Journalist, market regulatory official confess to roles in alleged insider trading at Citic Securities

A Chinese financial journalist and a stock market regulatory official implicated in a probe into suspected insider trading at Citic Securities confessed on state television on Monday morning.

Their appearance came hours after a midnight announcement that both men and four executives of the brokerage, including managing director Xu Gang, were being formally held.

The six people, plus another four Citic Securities executives and a former staff of the China Securities Regulatory Commission (CSRC), the market watchdog, were “assisting police in their investigation” into a suspected insider trading case last week.

Xu and three others, including executive committee member Liu Wei, head of the company’s securities financing business Fang Qingli and company director Chen Rongjie, had been criminally detained for suspected insider trading, Xinhua reported.

Under Chinese law, “criminal detention” precedes a formal arrest.
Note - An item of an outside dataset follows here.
DFT results

At the rev-vdW-DF2 on r2SCAN+rVV10 geometries level, the reaction Si-Si + H2O → Si-OH + H-Si of one molecule with one Si-Si bond in hydrogenated amorphous silicon, with 10% H (modelled as H12Si108) (at one 2.37 Å bond picked as typical, with the attacked Si bonded to 4 Si, and the leaving Si to 4 Si at angles of 90°, 96° and 116° to the bond) (remark: the same calculation in r2SCAN+rVV10 missed its lab check on reaction energies; a learned potential made the glass; some cells of the glass have a lower form) shows a reaction energy (from the free gas and the empty glass, negative if favourable) of 0.14 eV. According to RPBE//r2SCAN+rVV10, the reaction SiMe3(NMe2) → C5H14NSi* + H* (by C-H scission; SiMe3(NMe2) = (dimethylamino)trimethylsilane) on clean Ru(10-10) surface (in-plane cell area 0.92 nm²) (remark: not checked against measurements; its electronic state is in doubt; r2SCAN+rVV10's magnetism here may be an artefact) has a reaction energy (from the separated reactants to the adsorbed products, with the surface annealed) of -0.20 eV. At the optB88-vdW//rev-vdW-DF2 level, the reaction CHCHCHCHC* → CHCCHCHC* + H* on Ni(111) (remark: not checked against measurements) shows a reaction energy (each species adsorbed separately) of -0.24 eV. At the RPBE//r2SCAN+rVV10 level, the reaction H* + Br* → HBr(g) (recombinative desorption) at the two atoms of one dimer (Si-H and Ge-Br) on otherwise clean Si(001)-(2×1) surface (in-plane supercell area 2.36 nm²) (remark: not checked against measurements) shows a reaction energy (to the separated products) of 1.84 eV. According to HSE06-D3(BJ)//r2SCAN+rVV10, the etch step (*Si)2SiF2 + H(g) → (*Si)SiHF2 + *Si• (H• breaking the Si-Si back bond; once the site has reacted with 1 F2) on Si(100)-(2×1) slab fully F-capped at the dimers, one F per dimer atom (1.18 nm² slab cell) (remark: not checked against measurements; its electronic state is in doubt) has a reaction energy (from the separated reactants to the product, at the best site found) of -1.26 eV. According to r2SCAN+rVV10//rev-vdW-DF2, splitting of chemisorbed CH<sub>3</sub>C(CH<sub>2</sub>)NCCH<sub>3</sub> into adsorbed CH<sub>3</sub>C(CH)NCCH<sub>3</sub> and a hydrogen adatom on Si-terminated CoSi<sub>2</sub>(111) (remark: not checked against measurements) has a reaction energy (each species adsorbed separately) of -0.32 eV. According to r2SCAN+rVV10, the reaction O-H* + HfCl4 → O-HfCl3* + HCl at a full inhibitor layer of trimethoxy(propyl)silane (bound by Si(nPr)(OMe)3 + H* → SiC5H13O2* + CH4O; 2.3 per nm²), less one molecule per cell, on hydroxylated monoclinic ZrO2(-111), with 4.5 bridging OH per nm² (1.33 nm² cell) (remark: not checked against measurements) has a reaction energy (from the separated reactants to the adsorbed products) of -2.34 eV and a reaction energy (from the separated reactants to the separated products) of -1.89 eV. At the r2SCAN+rVV10 level, the reaction Ru(PhEt)(Et-chd·H)* + H2 → Ru(Et-chd·H)(H2)* + PhEt (with further changes of bonds) on methylated amorphous SiO2 (a model of SiOCH), with 2.8 Si-CH3 and 1.4 OH per nm², carrying the product of O-H* + Ru(PhEt)(Et-chd) → O-Ru(PhEt)(Et-chd·H)* (in-plane cell area 1.45 nm²) (remark: not checked against measurements; a structure isn't fully relaxed; one patch of a glass that a learned potential made; other bonds change too; the slab may have a lower form) shows a reaction energy (from the separated reactants to the adsorbed products) of -0.14 eV, a reaction energy (from the separated reactants to the separated products) of 0.38 eV and a desorption energy of the gaseous product of 0.53 eV.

Incumbent CSRC official Liu Shufan was being held for suspected insider trading, counterfeiting government official stamps and taking bribes, Xinhua said.

In an article published on July 20 – soon after the government unleashed hundreds of billions of yuan to rescue the beleaguered market – Wang wrote that the CSRC was preparing an exit plan. The regulator denied the story.

“I obtained the information through the abnormal channel of gleaning, in private, information about the market,” said Wang, in a green collared shirt and his face un-blurred in a CCTV news session. “I then wrote the story based on my subjective speculation.”

It is unclear if Wang and Liu were accompanied by their lawyers at the time of the interviews.

“I should not have published a report that caused such a significant and negative impact on the market at such a sensitive time,” Wang said in front of the camera. “I regret my behaviour. I’m willing to confess my crime.”

Liu confessed to trading on inside information in the same news footage. He was accused of taking bribes from a listed company in return for securing approvals from the regulator.

Liu also allegedly used 10 million yuan (HK$12 million) in funds borrowed from a friend to buy shares in the company via others’ accounts. The transaction generated a 3 million yuan return, of which Liu pocketed 1 million yuan.

Liu also used inside information about the company to make several million yuan in illicit gains.

Citic Securities said in a statement on Sunday that it was “proactively cooperating” with authorities and had taken steps to scrutinise and correct its various businesses, “especially ‘innovative’ ones”.

It did not elaborate further on what businesses it was referring to.